[Work instructions] Take each line of the data that contains the string "cohesive" and copy it.

[Input records]
[Start of section]

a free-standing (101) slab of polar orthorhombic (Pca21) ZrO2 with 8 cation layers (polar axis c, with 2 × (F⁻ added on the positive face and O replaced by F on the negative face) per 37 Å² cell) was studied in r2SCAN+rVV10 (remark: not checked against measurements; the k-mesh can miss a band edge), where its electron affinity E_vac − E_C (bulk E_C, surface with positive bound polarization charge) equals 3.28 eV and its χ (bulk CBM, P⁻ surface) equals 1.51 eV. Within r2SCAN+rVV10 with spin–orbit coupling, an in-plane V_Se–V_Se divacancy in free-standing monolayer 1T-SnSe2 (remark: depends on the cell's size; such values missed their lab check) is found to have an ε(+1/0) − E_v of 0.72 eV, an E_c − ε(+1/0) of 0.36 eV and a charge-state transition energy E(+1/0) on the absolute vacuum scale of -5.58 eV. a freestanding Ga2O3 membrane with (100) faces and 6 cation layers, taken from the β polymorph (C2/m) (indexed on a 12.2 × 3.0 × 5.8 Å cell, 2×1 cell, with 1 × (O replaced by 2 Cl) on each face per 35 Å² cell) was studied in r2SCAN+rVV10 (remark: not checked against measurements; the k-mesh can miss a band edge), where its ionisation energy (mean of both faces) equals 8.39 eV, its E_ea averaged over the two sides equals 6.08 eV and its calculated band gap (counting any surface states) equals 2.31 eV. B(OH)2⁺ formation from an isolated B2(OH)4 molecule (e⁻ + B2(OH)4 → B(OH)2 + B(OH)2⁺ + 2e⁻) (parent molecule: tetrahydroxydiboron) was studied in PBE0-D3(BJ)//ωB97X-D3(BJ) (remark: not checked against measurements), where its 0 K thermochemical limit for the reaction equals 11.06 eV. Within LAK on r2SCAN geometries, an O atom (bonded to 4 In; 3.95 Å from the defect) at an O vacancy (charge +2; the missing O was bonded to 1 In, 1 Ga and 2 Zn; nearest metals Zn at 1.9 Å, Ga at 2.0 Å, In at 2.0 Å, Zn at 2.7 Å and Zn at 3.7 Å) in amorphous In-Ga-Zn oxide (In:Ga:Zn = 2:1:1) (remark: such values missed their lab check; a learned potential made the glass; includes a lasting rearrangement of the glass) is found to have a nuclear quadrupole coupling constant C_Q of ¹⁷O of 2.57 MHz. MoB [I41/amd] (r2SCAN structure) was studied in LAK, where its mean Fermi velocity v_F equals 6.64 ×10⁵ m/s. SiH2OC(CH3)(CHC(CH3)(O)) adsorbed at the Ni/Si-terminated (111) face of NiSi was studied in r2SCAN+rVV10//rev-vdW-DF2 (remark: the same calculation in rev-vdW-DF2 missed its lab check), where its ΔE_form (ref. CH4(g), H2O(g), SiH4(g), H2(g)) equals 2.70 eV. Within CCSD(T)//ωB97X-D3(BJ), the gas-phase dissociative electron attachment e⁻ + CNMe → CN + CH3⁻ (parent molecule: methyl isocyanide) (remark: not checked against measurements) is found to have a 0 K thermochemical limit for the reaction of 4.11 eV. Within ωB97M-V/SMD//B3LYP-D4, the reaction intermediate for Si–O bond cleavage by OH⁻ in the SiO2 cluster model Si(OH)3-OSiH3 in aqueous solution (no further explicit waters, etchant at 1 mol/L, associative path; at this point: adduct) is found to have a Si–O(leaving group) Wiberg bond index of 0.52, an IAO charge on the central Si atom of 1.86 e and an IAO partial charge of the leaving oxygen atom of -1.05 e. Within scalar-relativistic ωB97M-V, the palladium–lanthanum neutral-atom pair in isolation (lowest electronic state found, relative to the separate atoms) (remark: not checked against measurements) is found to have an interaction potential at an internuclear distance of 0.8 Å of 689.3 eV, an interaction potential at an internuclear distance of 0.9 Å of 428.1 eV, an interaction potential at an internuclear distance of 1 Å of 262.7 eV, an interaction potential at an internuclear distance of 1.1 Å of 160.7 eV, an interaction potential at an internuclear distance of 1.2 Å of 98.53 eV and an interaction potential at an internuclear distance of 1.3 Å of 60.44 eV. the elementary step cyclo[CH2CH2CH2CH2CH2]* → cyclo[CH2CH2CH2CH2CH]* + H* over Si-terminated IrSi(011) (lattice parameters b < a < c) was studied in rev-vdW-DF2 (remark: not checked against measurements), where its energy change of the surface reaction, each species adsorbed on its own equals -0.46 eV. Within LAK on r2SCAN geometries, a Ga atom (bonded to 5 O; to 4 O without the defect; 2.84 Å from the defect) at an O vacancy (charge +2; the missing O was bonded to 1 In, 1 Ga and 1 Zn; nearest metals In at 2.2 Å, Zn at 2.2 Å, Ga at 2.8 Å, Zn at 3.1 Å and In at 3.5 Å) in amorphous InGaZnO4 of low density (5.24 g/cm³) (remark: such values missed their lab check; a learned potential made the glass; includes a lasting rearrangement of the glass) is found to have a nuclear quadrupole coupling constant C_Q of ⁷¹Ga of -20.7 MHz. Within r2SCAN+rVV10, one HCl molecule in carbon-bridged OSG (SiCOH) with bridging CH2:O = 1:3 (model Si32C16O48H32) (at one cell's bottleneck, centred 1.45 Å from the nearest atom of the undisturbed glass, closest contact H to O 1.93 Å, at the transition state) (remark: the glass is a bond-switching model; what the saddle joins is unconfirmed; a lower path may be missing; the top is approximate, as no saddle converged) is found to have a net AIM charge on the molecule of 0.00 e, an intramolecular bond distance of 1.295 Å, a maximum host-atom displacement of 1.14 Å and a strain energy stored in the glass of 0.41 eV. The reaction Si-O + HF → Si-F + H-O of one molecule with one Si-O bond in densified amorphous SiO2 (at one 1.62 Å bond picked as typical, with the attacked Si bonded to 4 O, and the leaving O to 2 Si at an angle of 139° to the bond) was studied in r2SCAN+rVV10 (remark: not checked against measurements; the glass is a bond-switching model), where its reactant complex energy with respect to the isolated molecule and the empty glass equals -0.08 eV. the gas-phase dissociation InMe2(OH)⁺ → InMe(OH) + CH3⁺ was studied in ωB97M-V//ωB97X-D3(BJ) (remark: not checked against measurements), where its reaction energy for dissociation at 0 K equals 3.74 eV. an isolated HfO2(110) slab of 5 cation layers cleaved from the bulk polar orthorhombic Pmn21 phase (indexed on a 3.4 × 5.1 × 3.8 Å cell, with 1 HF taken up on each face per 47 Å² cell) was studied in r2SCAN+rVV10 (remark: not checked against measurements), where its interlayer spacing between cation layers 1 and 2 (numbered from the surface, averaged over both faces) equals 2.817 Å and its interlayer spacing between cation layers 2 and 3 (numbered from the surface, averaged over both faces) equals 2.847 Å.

[End of section]
[Start of section]

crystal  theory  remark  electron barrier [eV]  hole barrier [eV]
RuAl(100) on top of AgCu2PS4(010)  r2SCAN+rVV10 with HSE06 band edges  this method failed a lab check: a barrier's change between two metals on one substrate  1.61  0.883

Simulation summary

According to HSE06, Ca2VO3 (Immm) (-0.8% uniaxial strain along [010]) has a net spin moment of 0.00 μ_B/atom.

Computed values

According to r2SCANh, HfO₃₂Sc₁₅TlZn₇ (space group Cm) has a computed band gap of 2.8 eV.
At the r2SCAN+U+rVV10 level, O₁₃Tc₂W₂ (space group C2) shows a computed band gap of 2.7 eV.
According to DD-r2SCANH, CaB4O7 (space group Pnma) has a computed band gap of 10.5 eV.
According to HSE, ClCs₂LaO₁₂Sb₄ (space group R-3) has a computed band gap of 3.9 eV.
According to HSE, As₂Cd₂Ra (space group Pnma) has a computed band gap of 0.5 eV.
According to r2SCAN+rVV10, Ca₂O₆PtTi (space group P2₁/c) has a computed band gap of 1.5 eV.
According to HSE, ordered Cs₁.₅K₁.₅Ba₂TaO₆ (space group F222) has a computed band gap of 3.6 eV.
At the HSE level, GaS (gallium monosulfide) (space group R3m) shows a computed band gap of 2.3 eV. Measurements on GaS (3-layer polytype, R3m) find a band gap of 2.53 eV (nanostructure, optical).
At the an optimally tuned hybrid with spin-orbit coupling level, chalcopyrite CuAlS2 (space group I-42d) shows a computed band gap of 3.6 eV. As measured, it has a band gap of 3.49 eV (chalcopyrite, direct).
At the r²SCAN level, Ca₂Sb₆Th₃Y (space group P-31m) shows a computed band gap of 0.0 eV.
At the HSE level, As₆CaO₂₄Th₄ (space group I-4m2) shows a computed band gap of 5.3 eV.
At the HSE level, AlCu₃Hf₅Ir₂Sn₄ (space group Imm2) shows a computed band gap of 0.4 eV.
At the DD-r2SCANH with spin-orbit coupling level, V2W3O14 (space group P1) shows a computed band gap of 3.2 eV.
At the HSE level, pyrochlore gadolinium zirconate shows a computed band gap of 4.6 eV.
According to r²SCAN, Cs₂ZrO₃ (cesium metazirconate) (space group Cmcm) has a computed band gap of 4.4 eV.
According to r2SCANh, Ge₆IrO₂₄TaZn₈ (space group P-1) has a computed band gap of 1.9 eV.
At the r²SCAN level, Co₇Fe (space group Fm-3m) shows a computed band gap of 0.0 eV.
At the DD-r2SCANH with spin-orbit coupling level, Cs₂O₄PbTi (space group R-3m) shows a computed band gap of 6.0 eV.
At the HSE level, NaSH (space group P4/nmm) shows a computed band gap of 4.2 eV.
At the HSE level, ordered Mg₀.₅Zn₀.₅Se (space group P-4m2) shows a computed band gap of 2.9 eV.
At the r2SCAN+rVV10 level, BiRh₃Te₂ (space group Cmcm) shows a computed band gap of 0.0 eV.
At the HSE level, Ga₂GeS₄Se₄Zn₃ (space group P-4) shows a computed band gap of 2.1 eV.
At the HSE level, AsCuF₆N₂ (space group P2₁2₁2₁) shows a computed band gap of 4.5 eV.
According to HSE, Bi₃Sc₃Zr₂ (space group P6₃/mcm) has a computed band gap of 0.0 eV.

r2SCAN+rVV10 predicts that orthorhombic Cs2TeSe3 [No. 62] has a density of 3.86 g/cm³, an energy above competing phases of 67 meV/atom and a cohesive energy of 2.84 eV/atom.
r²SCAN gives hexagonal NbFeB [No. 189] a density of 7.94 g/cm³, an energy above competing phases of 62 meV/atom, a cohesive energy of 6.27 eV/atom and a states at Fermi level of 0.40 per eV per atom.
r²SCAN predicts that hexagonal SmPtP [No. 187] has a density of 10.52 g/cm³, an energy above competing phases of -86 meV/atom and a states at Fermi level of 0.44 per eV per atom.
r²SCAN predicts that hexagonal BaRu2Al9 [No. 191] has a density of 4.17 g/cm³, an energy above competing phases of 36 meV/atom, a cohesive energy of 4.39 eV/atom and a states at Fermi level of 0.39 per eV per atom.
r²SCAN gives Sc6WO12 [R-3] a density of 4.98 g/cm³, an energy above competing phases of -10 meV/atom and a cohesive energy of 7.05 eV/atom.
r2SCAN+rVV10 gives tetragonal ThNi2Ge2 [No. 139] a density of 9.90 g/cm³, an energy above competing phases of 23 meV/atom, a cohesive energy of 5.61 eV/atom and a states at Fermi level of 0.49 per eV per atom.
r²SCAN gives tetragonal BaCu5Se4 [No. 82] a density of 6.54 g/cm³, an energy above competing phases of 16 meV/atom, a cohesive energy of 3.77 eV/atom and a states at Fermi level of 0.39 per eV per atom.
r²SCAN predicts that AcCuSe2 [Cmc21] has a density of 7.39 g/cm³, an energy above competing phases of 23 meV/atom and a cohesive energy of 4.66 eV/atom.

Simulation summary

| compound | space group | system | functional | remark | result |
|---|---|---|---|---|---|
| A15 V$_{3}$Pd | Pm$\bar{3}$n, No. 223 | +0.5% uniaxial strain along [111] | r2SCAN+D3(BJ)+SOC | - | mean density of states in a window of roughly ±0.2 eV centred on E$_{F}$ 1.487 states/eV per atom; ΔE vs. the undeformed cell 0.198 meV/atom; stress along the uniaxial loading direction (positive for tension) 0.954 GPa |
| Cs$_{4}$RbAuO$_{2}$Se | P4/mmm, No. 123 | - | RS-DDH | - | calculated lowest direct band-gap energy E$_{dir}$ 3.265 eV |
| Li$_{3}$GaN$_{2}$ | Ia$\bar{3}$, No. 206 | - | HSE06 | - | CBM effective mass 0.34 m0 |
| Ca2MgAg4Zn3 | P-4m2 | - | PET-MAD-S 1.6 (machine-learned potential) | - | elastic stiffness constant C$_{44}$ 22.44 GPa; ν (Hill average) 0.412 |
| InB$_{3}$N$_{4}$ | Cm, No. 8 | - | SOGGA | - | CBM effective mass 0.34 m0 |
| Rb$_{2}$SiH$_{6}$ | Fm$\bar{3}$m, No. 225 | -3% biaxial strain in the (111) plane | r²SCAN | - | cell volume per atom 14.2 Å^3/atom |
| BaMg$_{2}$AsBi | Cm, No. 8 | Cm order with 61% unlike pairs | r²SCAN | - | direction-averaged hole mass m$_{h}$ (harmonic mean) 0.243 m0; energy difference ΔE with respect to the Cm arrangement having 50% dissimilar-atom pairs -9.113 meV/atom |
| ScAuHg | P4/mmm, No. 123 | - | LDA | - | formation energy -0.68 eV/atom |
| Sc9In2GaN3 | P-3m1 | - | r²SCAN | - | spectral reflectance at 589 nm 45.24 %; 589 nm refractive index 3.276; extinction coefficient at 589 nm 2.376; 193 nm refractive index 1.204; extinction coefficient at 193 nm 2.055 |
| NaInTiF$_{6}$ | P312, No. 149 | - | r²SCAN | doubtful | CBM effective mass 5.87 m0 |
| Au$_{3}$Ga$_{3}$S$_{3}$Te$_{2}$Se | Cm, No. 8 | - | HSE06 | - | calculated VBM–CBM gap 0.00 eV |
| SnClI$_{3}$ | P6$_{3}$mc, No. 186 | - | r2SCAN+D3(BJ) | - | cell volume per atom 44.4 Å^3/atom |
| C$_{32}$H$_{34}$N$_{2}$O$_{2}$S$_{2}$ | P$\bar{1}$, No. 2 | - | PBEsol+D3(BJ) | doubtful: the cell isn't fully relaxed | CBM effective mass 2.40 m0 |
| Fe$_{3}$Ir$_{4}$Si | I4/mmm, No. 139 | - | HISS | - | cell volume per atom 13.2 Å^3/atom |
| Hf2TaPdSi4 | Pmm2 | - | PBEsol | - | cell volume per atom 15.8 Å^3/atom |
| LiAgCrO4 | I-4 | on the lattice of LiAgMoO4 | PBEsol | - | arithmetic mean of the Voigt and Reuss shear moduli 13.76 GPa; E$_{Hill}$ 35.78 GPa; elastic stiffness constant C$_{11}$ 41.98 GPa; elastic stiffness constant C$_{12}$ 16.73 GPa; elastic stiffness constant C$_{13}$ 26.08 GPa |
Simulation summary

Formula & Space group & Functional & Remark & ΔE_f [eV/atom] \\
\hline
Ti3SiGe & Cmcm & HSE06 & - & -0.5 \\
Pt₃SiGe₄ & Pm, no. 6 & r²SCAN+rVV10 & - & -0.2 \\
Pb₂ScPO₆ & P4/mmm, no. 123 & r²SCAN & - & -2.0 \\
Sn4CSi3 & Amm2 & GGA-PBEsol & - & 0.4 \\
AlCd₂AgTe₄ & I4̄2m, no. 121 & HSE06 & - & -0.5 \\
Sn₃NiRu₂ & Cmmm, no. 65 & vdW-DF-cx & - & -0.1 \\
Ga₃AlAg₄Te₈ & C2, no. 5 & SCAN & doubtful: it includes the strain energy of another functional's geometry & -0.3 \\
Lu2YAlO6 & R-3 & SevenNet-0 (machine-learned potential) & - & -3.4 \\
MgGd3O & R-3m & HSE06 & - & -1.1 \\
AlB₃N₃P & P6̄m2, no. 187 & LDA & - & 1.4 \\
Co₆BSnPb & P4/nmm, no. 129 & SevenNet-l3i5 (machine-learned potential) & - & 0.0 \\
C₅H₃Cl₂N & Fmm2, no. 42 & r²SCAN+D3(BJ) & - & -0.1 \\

[End of section]

[Solution below]
r2SCAN+rVV10 predicts that orthorhombic Cs2TeSe3 [No. 62] has a density of 3.86 g/cm³, an energy above competing phases of 67 meV/atom and a cohesive energy of 2.84 eV/atom.
r²SCAN gives hexagonal NbFeB [No. 189] a density of 7.94 g/cm³, an energy above competing phases of 62 meV/atom, a cohesive energy of 6.27 eV/atom and a states at Fermi level of 0.40 per eV per atom.
r²SCAN predicts that hexagonal BaRu2Al9 [No. 191] has a density of 4.17 g/cm³, an energy above competing phases of 36 meV/atom, a cohesive energy of 4.39 eV/atom and a states at Fermi level of 0.39 per eV per atom.
r²SCAN gives Sc6WO12 [R-3] a density of 4.98 g/cm³, an energy above competing phases of -10 meV/atom and a cohesive energy of 7.05 eV/atom.
r2SCAN+rVV10 gives tetragonal ThNi2Ge2 [No. 139] a density of 9.90 g/cm³, an energy above competing phases of 23 meV/atom, a cohesive energy of 5.61 eV/atom and a states at Fermi level of 0.49 per eV per atom.
r²SCAN gives tetragonal BaCu5Se4 [No. 82] a density of 6.54 g/cm³, an energy above competing phases of 16 meV/atom, a cohesive energy of 3.77 eV/atom and a states at Fermi level of 0.39 per eV per atom.
r²SCAN predicts that AcCuSe2 [Cmc21] has a density of 7.39 g/cm³, an energy above competing phases of 23 meV/atom and a cohesive energy of 4.66 eV/atom.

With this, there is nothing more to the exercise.